PROBLEM REQUIREMENTS:
Each line in the listing below needs to be transcribed exactly.

MATERIAL SUPPLIED:
DFT results

MgZnO2 (space group R-3m), under -1.5% of biaxial strain in the (0001) plane ({111} on the underlying cubic axes) / LDA / calculated widest gap near the Fermi level: 2.592 eV / calculated gap between filled and empty levels: 2.592 eV [observed: Mg0.5Zn0.5O (alloy): band gap 4.5 eV (film, metastable solid solution)]
alpha-gallium nitride, (10-10) facet, 5.6 Å thick film / HSE06@PBE / calculated smallest direct gap: 3.075 eV [observed: bulk GaN (P63mc): band gap 3.5 eV (bulk)]
CdHg2Te3 (cadmium mercury telluride) (space group Imm2) / PBEsol / volume: 34.5 Å³ per atom
HfZrH4 (space group C2/m) / PBE / energy of formation: -0.53 eV per atom
strontium hafnate (space group Pnma), (001) facet, 8.6 Å thick film / PBEsol / surface energy: 1.37 J/m²
ZrWSi (space group P31m) / PBEsol / density of states within about 0.4 eV of the Fermi level: 0.800 states/eV per atom
SnGe5Si2 (space group P3m1), Sb_{Sn} center, sublattice concentration 1/4 / r2SCAN / density of states within about 0.4 eV of the Fermi level: 0.174 states/eV per atom
ZnSiCS (space group R3m), (11-20) facet, 9.9 Å thick film / HSE06@PBE / calculated smallest direct gap: 2.135 eV
SnC3Si12 (space group I-4m2) / PET-OMAD-S (machine-learned potential) / energy of formation: 0.29 eV per atom
platinum (space group Fm-3m), (001) facet, 11.9 Å thick film / PBE+rVV10L (remark: doubtful) / density of states within about 0.2 eV of the Fermi level: 1.945 states/eV per atom
Zr2NbCN2 (space group Imm2), (010) surface, 6.8 Å film / optB88-vdW (remark: doubtful: it includes the strain energy of another functional's geometry) / surface energy: 1.67 J/m²
VCrCl6 (vanadium chromium chloride), sheet / PBE / net moment: 0.62 μB per atom
BaSrPt2As2 (barium strontium platinum arsenide) (space group P-3m1), neutral V_{Pt} center, calculated in a cell of 24 atoms / PBEsol / mean outward shift of the defect site's first shell of neighbours: 0.046 Å / largest shift of a host atom: 0.049 Å
Zn2SO (space group Cm), (010) facet, 15.6 Å thick film / PBE / calculated band gap: 1.81 eV [observed: ZnO0.5S0.5 (alloy): band gap 2.6 eV (films by pulsed laser deposition and ALD)]
Co2PtAl intermetallic (space group I4/mmm), (100) facet, 7.3 Å thick film / PBEsol / net moment: 0.72 μB per atom
Pt3Ni5Si8 (platinum nickel silicide) (space group Pm), neutral Si_{i} center, calculated in a cell of 32 atoms / r2SCAN / density of states within about 0.4 eV of the Fermi level: 0.281 states/eV per atom
HfZrSiGeO8 (space group I-4m2) / LDA / bulk modulus: 233 GPa
iron(III) niobate (space group Cmmm), Cl_{O} center (next to 2 Fe and 1 Nb), +2% biaxial strain in the (001) plane ({001} in the parent tetragonal cell), 1/16 doping / PBE (remark: not the ground state; doubtful) / density of states within about 0.4 eV of the Fermi level: 0.337 states/eV per atom / spin polarisation near the Fermi level: -53.93 %
Sn2Pb3Si3 (tin lead silicide) (space group P3m1) / r2SCAN / energy of formation: 0.36 eV per atom
hafnium oxide (space group P-3m1), sheet, N = 2 layers / HSE06@PBE / calculated band gap: 6.55 eV [observed: bulk HfO2 (monoclinic, P21/c): band gap 5.7 eV]
TaSiC2 (space group R3m), (11-20) facet, 9.6 Å thick film / rev-vdW-DF2 / density of states within about 0.2 eV of the Fermi level: 0.269 states/eV per atom
dizirconium silicide (space group I4/mcm), (101) facet, 6.2 Å thick film / PBEsol / mean distance to the nearest neighbour: 2.703 Å / distance between the film's outermost nuclei: 4.588 Å / shortest distance between two atoms: 2.636 Å
In2Al2N3P (space group Cm) / PBEsol / lattice constant a: 12.70 Å / lattice constant b: 3.501 Å / lattice constant c: 6.018 Å
iron(II) sulfide (space group P4/nmm), sheet, N = 3 layers / r²SCAN+rVV10 (remark: doubtful) / work function: 4.93 eV
silver chloride (space group P63mc), (10-10) facet, 7.3 Å thick film / rSCAN / ionization potential: 6.47 eV [observed: AgCl (Fm-3m): ionisation energy 6 eV (photoemission threshold)]
In2Ga3AlAsP5 (space group P1) / PBE / density: 4.181 g/cm³ / mean distance to the nearest neighbour: 2.428 Å / lattice constant a: 5.690 Å / lattice constant b: 5.707 Å / lattice constant c: 8.968 Å / mean distance from As to its 4 nearest neighbours: 2.512 Å
SnSi2 (tin silicide) (space group Imm2), (010) facet, slab thickness 18.6 Å, H-passivated / HSE06@PBE / ionization potential: 4.71 eV
Sn3Si3N8 (space group P-6), neutral V_{N} center (next to 1 Si), calculated in a cell of 28 atoms / r2SCAN (remark: doubtful: the moment doesn't fit the electron count, so bands are partly filled on this k-mesh) / net spin moment of the cell: 0.628 μB / largest spin moment on one atom: 0.137 μB
WMo3Pt2Ag2 (space group Pm) / PBE (remark: doubtful: it includes the strain energy of another functional's geometry) / energy of formation: 0.22 eV per atom
clinopyroxene magnesium metagermanate, (001) facet, 10.2 Å thick film / HSE06 / calculated smallest direct gap: 4.235 eV [observed: bulk MgGeO3 (Pbca): optical gap 5.68 eV (polycrystal, 295 K, diffuse reflectance)]
Fe4Ni intermetallic (space group C2/m) / EAM (force field) (remark: without LO-TO splitting) / top optical phonon: 370 cm⁻¹
MgCdSe2 (space group I-42d) / PET-OMat-S (machine-learned potential) / volume: 28.4 Å³ per atom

EXERCISE RESPONSE:
DFT results

MgZnO2 (space group R-3m), under -1.5% of biaxial strain in the (0001) plane ({111} on the underlying cubic axes) / LDA / calculated widest gap near the Fermi level: 2.592 eV / calculated gap between filled and empty levels: 2.592 eV [observed: Mg0.5Zn0.5O (alloy): band gap 4.5 eV (film, metastable solid solution)]
alpha-gallium nitride, (10-10) facet, 5.6 Å thick film / HSE06@PBE / calculated smallest direct gap: 3.075 eV [observed: bulk GaN (P63mc): band gap 3.5 eV (bulk)]
CdHg2Te3 (cadmium mercury telluride) (space group Imm2) / PBEsol / volume: 34.5 Å³ per atom
HfZrH4 (space group C2/m) / PBE / energy of formation: -0.53 eV per atom
strontium hafnate (space group Pnma), (001) facet, 8.6 Å thick film / PBEsol / surface energy: 1.37 J/m²
ZrWSi (space group P31m) / PBEsol / density of states within about 0.4 eV of the Fermi level: 0.800 states/eV per atom
SnGe5Si2 (space group P3m1), Sb_{Sn} center, sublattice concentration 1/4 / r2SCAN / density of states within about 0.4 eV of the Fermi level: 0.174 states/eV per atom
ZnSiCS (space group R3m), (11-20) facet, 9.9 Å thick film / HSE06@PBE / calculated smallest direct gap: 2.135 eV
SnC3Si12 (space group I-4m2) / PET-OMAD-S (machine-learned potential) / energy of formation: 0.29 eV per atom
platinum (space group Fm-3m), (001) facet, 11.9 Å thick film / PBE+rVV10L (remark: doubtful) / density of states within about 0.2 eV of the Fermi level: 1.945 states/eV per atom
Zr2NbCN2 (space group Imm2), (010) surface, 6.8 Å film / optB88-vdW (remark: doubtful: it includes the strain energy of another functional's geometry) / surface energy: 1.67 J/m²
VCrCl6 (vanadium chromium chloride), sheet / PBE / net moment: 0.62 μB per atom
BaSrPt2As2 (barium strontium platinum arsenide) (space group P-3m1), neutral V_{Pt} center, calculated in a cell of 24 atoms / PBEsol / mean outward shift of the defect site's first shell of neighbours: 0.046 Å / largest shift of a host atom: 0.049 Å
Zn2SO (space group Cm), (010) facet, 15.6 Å thick film / PBE / calculated band gap: 1.81 eV [observed: ZnO0.5S0.5 (alloy): band gap 2.6 eV (films by pulsed laser deposition and ALD)]
Co2PtAl intermetallic (space group I4/mmm), (100) facet, 7.3 Å thick film / PBEsol / net moment: 0.72 μB per atom
Pt3Ni5Si8 (platinum nickel silicide) (space group Pm), neutral Si_{i} center, calculated in a cell of 32 atoms / r2SCAN / density of states within about 0.4 eV of the Fermi level: 0.281 states/eV per atom
HfZrSiGeO8 (space group I-4m2) / LDA / bulk modulus: 233 GPa
iron(III) niobate (space group Cmmm), Cl_{O} center (next to 2 Fe and 1 Nb), +2% biaxial strain in the (001) plane ({001} in the parent tetragonal cell), 1/16 doping / PBE (remark: not the ground state; doubtful) / density of states within about 0.4 eV of the Fermi level: 0.337 states/eV per atom / spin polarisation near the Fermi level: -53.93 %
Sn2Pb3Si3 (tin lead silicide) (space group P3m1) / r2SCAN / energy of formation: 0.36 eV per atom
hafnium oxide (space group P-3m1), sheet, N = 2 layers / HSE06@PBE / calculated band gap: 6.55 eV [observed: bulk HfO2 (monoclinic, P21/c): band gap 5.7 eV]
TaSiC2 (space group R3m), (11-20) facet, 9.6 Å thick film / rev-vdW-DF2 / density of states within about 0.2 eV of the Fermi level: 0.269 states/eV per atom
dizirconium silicide (space group I4/mcm), (101) facet, 6.2 Å thick film / PBEsol / mean distance to the nearest neighbour: 2.703 Å / distance between the film's outermost nuclei: 4.588 Å / shortest distance between two atoms: 2.636 Å
In2Al2N3P (space group Cm) / PBEsol / lattice constant a: 12.70 Å / lattice constant b: 3.501 Å / lattice constant c: 6.018 Å
iron(II) sulfide (space group P4/nmm), sheet, N = 3 layers / r²SCAN+rVV10 (remark: doubtful) / work function: 4.93 eV
silver chloride (space group P63mc), (10-10) facet, 7.3 Å thick film / rSCAN / ionization potential: 6.47 eV [observed: AgCl (Fm-3m): ionisation energy 6 eV (photoemission threshold)]
In2Ga3AlAsP5 (space group P1) / PBE / density: 4.181 g/cm³ / mean distance to the nearest neighbour: 2.428 Å / lattice constant a: 5.690 Å / lattice constant b: 5.707 Å / lattice constant c: 8.968 Å / mean distance from As to its 4 nearest neighbours: 2.512 Å
SnSi2 (tin silicide) (space group Imm2), (010) facet, slab thickness 18.6 Å, H-passivated / HSE06@PBE / ionization potential: 4.71 eV
Sn3Si3N8 (space group P-6), neutral V_{N} center (next to 1 Si), calculated in a cell of 28 atoms / r2SCAN (remark: doubtful: the moment doesn't fit the electron count, so bands are partly filled on this k-mesh) / net spin moment of the cell: 0.628 μB / largest spin moment on one atom: 0.137 μB
WMo3Pt2Ag2 (space group Pm) / PBE (remark: doubtful: it includes the strain energy of another functional's geometry) / energy of formation: 0.22 eV per atom
clinopyroxene magnesium metagermanate, (001) facet, 10.2 Å thick film / HSE06 / calculated smallest direct gap: 4.235 eV [observed: bulk MgGeO3 (Pbca): optical gap 5.68 eV (polycrystal, 295 K, diffuse reflectance)]
Fe4Ni intermetallic (space group C2/m) / EAM (force field) (remark: without LO-TO splitting) / top optical phonon: 370 cm⁻¹
MgCdSe2 (space group I-42d) / PET-OMat-S (machine-learned potential) / volume: 28.4 Å³ per atom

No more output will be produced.